WORK REQUIRED
Pull out of the data below the stretch of lines bounded by the one containing "LuO3Y (#156) by" and the one containing "Pb2SSe (Pmm2) by", both bounds included, unchanged.

THE DATA
↓

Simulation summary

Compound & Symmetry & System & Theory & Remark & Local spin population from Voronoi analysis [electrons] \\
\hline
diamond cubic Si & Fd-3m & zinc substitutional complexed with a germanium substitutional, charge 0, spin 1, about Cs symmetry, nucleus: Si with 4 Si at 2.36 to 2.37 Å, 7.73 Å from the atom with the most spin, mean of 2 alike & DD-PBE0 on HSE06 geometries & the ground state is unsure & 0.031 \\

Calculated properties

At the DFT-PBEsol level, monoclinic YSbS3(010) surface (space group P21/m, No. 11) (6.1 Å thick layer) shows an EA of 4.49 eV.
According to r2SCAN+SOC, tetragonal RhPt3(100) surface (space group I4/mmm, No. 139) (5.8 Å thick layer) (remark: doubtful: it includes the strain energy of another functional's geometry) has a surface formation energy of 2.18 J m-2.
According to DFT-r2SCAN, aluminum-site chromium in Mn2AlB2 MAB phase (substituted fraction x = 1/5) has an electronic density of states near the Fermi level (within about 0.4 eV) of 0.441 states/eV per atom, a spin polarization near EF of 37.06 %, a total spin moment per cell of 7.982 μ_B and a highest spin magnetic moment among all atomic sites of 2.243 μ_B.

↑
↓

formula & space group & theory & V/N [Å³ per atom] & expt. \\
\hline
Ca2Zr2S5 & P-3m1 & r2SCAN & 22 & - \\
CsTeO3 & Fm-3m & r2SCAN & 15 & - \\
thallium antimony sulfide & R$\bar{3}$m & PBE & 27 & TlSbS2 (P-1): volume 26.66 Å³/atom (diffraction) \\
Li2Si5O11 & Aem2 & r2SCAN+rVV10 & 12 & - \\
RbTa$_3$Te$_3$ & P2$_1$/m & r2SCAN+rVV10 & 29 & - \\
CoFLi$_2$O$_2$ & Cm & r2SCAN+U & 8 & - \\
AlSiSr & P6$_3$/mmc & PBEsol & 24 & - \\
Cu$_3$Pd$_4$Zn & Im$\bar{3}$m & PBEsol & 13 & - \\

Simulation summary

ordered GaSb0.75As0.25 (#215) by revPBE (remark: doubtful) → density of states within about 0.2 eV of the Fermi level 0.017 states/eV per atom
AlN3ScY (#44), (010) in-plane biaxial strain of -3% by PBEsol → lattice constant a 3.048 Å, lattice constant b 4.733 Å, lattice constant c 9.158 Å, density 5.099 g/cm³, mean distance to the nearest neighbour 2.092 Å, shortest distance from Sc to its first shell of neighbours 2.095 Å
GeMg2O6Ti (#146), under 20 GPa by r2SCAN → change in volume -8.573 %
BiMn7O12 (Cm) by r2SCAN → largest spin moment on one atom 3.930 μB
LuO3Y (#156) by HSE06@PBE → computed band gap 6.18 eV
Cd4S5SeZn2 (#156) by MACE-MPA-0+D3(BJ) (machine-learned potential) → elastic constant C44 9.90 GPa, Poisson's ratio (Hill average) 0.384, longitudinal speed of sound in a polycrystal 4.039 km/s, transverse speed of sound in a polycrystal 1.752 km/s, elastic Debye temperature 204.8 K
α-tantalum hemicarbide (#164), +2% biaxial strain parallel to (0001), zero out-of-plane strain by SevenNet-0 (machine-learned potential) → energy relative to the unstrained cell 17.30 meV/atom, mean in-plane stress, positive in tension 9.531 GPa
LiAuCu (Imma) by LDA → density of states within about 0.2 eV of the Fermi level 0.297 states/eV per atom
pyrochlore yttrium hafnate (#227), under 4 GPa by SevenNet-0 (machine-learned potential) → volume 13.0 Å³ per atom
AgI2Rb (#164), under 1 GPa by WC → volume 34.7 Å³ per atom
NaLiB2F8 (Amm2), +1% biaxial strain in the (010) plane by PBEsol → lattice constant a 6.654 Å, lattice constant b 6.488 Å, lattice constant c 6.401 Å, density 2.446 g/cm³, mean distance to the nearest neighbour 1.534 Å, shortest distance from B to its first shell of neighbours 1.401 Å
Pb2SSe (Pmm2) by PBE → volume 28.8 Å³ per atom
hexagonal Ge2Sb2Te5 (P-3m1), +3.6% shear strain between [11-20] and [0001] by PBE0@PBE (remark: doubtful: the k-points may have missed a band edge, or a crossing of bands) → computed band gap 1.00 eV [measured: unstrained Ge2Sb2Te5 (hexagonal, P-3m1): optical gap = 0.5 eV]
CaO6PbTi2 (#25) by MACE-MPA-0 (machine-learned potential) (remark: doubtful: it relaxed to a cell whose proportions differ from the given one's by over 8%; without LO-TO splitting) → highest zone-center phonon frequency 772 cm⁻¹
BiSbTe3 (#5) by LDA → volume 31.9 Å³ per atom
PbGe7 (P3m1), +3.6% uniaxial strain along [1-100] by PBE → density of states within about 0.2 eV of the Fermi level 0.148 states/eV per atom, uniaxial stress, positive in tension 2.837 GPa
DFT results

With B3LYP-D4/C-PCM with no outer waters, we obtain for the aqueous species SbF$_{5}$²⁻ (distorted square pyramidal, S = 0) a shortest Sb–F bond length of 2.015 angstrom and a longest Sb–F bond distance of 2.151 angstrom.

↑
↓

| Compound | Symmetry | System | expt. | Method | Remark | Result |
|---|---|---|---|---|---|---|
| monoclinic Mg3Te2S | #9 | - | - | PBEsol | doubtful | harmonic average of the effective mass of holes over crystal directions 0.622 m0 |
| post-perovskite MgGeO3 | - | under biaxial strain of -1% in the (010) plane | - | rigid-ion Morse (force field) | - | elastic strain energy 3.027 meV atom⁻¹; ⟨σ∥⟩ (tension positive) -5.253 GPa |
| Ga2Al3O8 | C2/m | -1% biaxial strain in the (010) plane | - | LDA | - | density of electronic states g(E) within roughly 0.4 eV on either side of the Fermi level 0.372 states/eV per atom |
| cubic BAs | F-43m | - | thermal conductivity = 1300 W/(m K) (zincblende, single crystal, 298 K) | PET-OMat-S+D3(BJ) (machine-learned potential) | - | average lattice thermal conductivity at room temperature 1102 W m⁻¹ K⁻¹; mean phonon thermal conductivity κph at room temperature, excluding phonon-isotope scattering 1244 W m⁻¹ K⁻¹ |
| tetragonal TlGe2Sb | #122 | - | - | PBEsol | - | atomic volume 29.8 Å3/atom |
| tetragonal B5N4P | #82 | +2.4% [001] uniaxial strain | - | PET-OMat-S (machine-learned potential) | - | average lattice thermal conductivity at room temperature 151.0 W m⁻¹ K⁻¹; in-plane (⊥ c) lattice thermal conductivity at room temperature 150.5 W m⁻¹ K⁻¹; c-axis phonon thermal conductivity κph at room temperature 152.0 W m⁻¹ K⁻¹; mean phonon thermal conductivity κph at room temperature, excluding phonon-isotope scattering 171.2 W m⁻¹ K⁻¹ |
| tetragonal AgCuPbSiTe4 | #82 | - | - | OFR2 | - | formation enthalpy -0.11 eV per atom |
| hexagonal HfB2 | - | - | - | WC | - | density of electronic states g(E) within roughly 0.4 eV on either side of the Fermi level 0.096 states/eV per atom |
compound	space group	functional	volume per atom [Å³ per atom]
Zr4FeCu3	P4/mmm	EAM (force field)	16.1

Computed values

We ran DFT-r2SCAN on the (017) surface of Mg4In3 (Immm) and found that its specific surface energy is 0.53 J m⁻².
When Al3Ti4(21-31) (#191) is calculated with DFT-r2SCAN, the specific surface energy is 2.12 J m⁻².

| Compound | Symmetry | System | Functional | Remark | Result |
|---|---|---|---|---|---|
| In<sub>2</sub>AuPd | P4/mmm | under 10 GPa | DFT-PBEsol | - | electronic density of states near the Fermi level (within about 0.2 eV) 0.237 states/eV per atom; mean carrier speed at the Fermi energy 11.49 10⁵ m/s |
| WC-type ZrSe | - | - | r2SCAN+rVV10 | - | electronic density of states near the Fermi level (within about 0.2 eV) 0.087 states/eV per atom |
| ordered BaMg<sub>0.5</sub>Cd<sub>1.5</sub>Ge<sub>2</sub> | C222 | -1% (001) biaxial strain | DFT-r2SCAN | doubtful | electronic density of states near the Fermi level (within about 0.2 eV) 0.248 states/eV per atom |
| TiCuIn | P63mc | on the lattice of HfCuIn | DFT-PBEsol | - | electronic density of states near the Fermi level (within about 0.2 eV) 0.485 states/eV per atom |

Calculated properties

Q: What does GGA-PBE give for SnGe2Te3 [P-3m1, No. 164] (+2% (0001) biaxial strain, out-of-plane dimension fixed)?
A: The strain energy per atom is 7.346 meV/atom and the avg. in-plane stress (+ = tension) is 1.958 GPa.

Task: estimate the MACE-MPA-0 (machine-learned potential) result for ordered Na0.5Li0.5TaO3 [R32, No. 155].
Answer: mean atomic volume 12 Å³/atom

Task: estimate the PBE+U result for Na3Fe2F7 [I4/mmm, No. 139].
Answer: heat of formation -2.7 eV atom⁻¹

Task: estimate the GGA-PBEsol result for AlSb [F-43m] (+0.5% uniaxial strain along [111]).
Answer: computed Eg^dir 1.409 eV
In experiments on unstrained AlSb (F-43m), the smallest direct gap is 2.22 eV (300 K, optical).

↑

SOLUTION
LuO3Y (#156) by HSE06@PBE → computed band gap 6.18 eV
Cd4S5SeZn2 (#156) by MACE-MPA-0+D3(BJ) (machine-learned potential) → elastic constant C44 9.90 GPa, Poisson's ratio (Hill average) 0.384, longitudinal speed of sound in a polycrystal 4.039 km/s, transverse speed of sound in a polycrystal 1.752 km/s, elastic Debye temperature 204.8 K
α-tantalum hemicarbide (#164), +2% biaxial strain parallel to (0001), zero out-of-plane strain by SevenNet-0 (machine-learned potential) → energy relative to the unstrained cell 17.30 meV/atom, mean in-plane stress, positive in tension 9.531 GPa
LiAuCu (Imma) by LDA → density of states within about 0.2 eV of the Fermi level 0.297 states/eV per atom
pyrochlore yttrium hafnate (#227), under 4 GPa by SevenNet-0 (machine-learned potential) → volume 13.0 Å³ per atom
AgI2Rb (#164), under 1 GPa by WC → volume 34.7 Å³ per atom
NaLiB2F8 (Amm2), +1% biaxial strain in the (010) plane by PBEsol → lattice constant a 6.654 Å, lattice constant b 6.488 Å, lattice constant c 6.401 Å, density 2.446 g/cm³, mean distance to the nearest neighbour 1.534 Å, shortest distance from B to its first shell of neighbours 1.401 Å
Pb2SSe (Pmm2) by PBE → volume 28.8 Å³ per atom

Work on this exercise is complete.